**What you will do**
According to the message about publishing Wikipedia on DVD, which program was used to uncompress the downloaded file?

**Passage shown**
I publish books (mainly public domain) on CD and DVD. You can see my offerings at http://store.yahoo.com/samizdat
I would like to publish a DVD that includes the full text of Wikipedia, peferably as a set of interlinked html pages (easy for a novice to use, and with no need for a database). The DVD would also include dozens of other reference books.
I understand (thanks to Lars Aronsson) that Directmedia Publishing in Berlin (www.directmedia.de) put the German Wikipedia on DVD (ISBN 3-86640-001-2). It sells for $10 on www.amazon.de, and $1 of that goes to the German branch of the Wikimedia Foundation.
I would like to do something similar for the English version. I would sell it for $12 since it includes other works as well and also since I provide free shipping inside the US. I could also contribute $1 for each DVD sold to the Wikimedia Foundation (or whatever branch of that is appropriate). In addition, I would like to update the DVD about once a month.
I downloaded 20051105_pages_articles.xml.bz2 823 Mbytes I uncompressed that file (using ZipZag) to 20051105_pages_artcles.xml 3.5 Gigabytes
But what can I/should I do next?
The xml file is too big to open in my IE browser (and too big for any customer to open either). I was hoping to get a set of inter-linked files (similar to the way downloads of the CIA World Factbook are presented), so anyone could open a home page and navigate to the the rest.
Is there anything I can do (with my Windows PC) to convert the downloadable files to this format? Or could anyone out there in the Wikipedia community help me?
Thanks very much.
Best wishes.
Richard
Richard Seltzer, seltzer@samizdat.com, 617-469-2269, http://www.samizdat.com A library for the price of a book http://store.yahoo.com/samizdat A summary of our book publishing projects http://www.samizdat.com/orientation.html
On 5 Jan 2006, at 18:55, Richard Seltzer wrote:
I publish books (mainly public domain) on CD and DVD. You can see my offerings at http://store.yahoo.com/samizdat
I would like to publish a DVD that includes the full text of Wikipedia, peferably as a set of interlinked html pages (easy for a novice to use, and with no need for a database). The DVD would also include dozens of other reference books.

**Given information**

{"compound": "Na2Mg(SeO4)2·2H2O", "space_group": "P-1", "method": "ML-r2SCAN", "m_e* [m_0]": 0.55}
{"compound": "LiAlSiO4", "space_group": "I-4", "method": "ML-r2SCAN", "effective mass of holes [m_0]": 6.6}
{"compound": "In0.3125Ga0.6875As0.375Sb0.625–AlGaSb (6.25% Al) heterointerface, coherently strained to (001)-oriented InP", "method": "ML-HSE06 with spin–orbit coupling", "remark": "this method failed a lab check", "hole barrier from In0.3125Ga0.6875As0.375Sb0.625 into Al0.0625Ga0.9375Sb [eV]": -0.18}
{"compound": "non-crystalline La0.81Si0.12Zr0.07O1.595", "method": "ML-r²SCAN+rVV10", "remark": "a learned potential made the glass", "modulus of elasticity [GPa]": 82}
{"compound": "Ca3Ti3Ga4Sn2O19", "space_group": "P21", "method": "ML-r²SCAN+rVV10", "bulk modulus [GPa]": 134}
{"compound": "AlGaSb (25% Al)–AlAsSb (81.25% Sb) heterointerface, coherently strained to (001)-oriented InAs", "method": "ML-HSE06 with spin–orbit coupling", "remark": "this method failed a lab check", "hole barrier from Al0.25Ga0.75Sb into AlAs0.1875Sb0.8125 [eV]": 0.45}
{"compound": "La20BiRhO36", "space_group": "Fdd2", "system": "temperature: 300", "method": "ML-r2SCAN", "mean κ_lat at 300 K with no phonon–isotope scattering (r2SCAN phonon BTE) [W/(m·K)]": 2.47}
{"compound": "1T-TaSe2/monolayer arsenene", "method": "ML-r²SCAN+rVV10 with HSE06 band edges", "remark": "this method failed a lab check", "Φ_Bn [eV]": 1.26}
{"compound": "Cr4CoIr3", "space_group": "I4/mmm", "method": "ML-HSE06", "predicted E_gap [eV]": 0.00}
{"compound": "CaIrWO6", "space_group": "P-31c", "method": "ML-HSE06", "optical dielectric constant": 5.29}
{"compound": "Ge(111) grown on SrY2S4(100) [Pnma]", "method": "ML-r²SCAN+rVV10 with HSE06 band edges", "hole barrier from Ge into SrY2S4 [eV]": 1.84}
{"compound": "Na2Pb(OH)6", "space_group": "R-3", "method": "ML-r2SCAN", "optical dielectric constant": 2.91}
{"compound": "Co(0001)–rutile-structured SiO2(110) interface", "method": "ML-r²SCAN+rVV10 with HSE06 band edges", "Φ_Bn [eV]": 3.74}
{"compound": "InAlP (62.5% In)–Zn0.8125Mg0.1875S0.1875Se0.8125 heterointerface, coherently strained to (001)-oriented GaAs", "method": "ML-HSE06 with spin–orbit coupling", "remark": "this method failed a lab check", "electron barrier from In0.625Al0.375P into Zn0.8125Mg0.1875S0.1875Se0.8125 [eV]": -0.19}
{"compound": "NbRhPdGe", "space_group": "P21/c", "method": "ML-r2SCAN", "E_f [eV/atom]": -0.51}
{"compound": "CaCu2S2", "space_group": "R3", "system": "(0001) surface, from the bulk band edges", "method": "ML-HSE06", "ionization energy [eV]": 5.42}
{"compound": "Hg5Zr3F22", "space_group": "P21212", "method": "ML-r2SCAN", "E_f [eV/atom]": -2.83}
{"compound": "SrLaInO4", "space_group": "Pca21", "system": "In-on-La antisite, at the chemical potential limit most favorable to the defect", "method": "ML-r²SCAN with HSE06 band edges", "remark": "further charges may be stable", "formation energy (E_F = E_g/2) [eV]": 0.88}
{"compound": "HfMo4N5", "space_group": "Im-3m", "method": "ML-r²SCAN, quasi-harmonic to first order", "r²SCAN orientation-averaged coefficient of linear thermal expansion at 300 K [ppm/°C]": 6.8}
{"compound": "MgBeGeO4", "space_group": "Pnma", "system": "missing O atom", "method": "ML-HSE06", "remark": "further charges may be stable", "(−1/0) thermodynamic transition level above the valence band edge [eV]": 5.72}
{"compound": "non-crystalline Zn0.5Al0.3Ga0.2O1.25", "method": "ML-r2SCAN", "remark": "a learned potential made the glass", "low-frequency dielectric constant": 10.7}
{"compound": "non-crystalline YSiMgOxNy (Y:Si:Mg = 57:29:14, O:N = 60:40)", "method": "ML-r2SCAN", "remark": "a learned potential made the glass", "formation energy E_f [eV/atom]": -2.60}
{"compound": "non-crystalline Si0.63Sr0.37O1.63", "method": "ML-HSE06", "remark": "a learned potential made the glass", "predicted E_g (with band tails) [eV]": 5.38}
{"compound": "CuPd(110)–LiGaO2(010) interface", "method": "ML-r²SCAN+rVV10 with HSE06 band edges", "Φ_Bn [eV]": 1.99}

**Your response**
ZipZag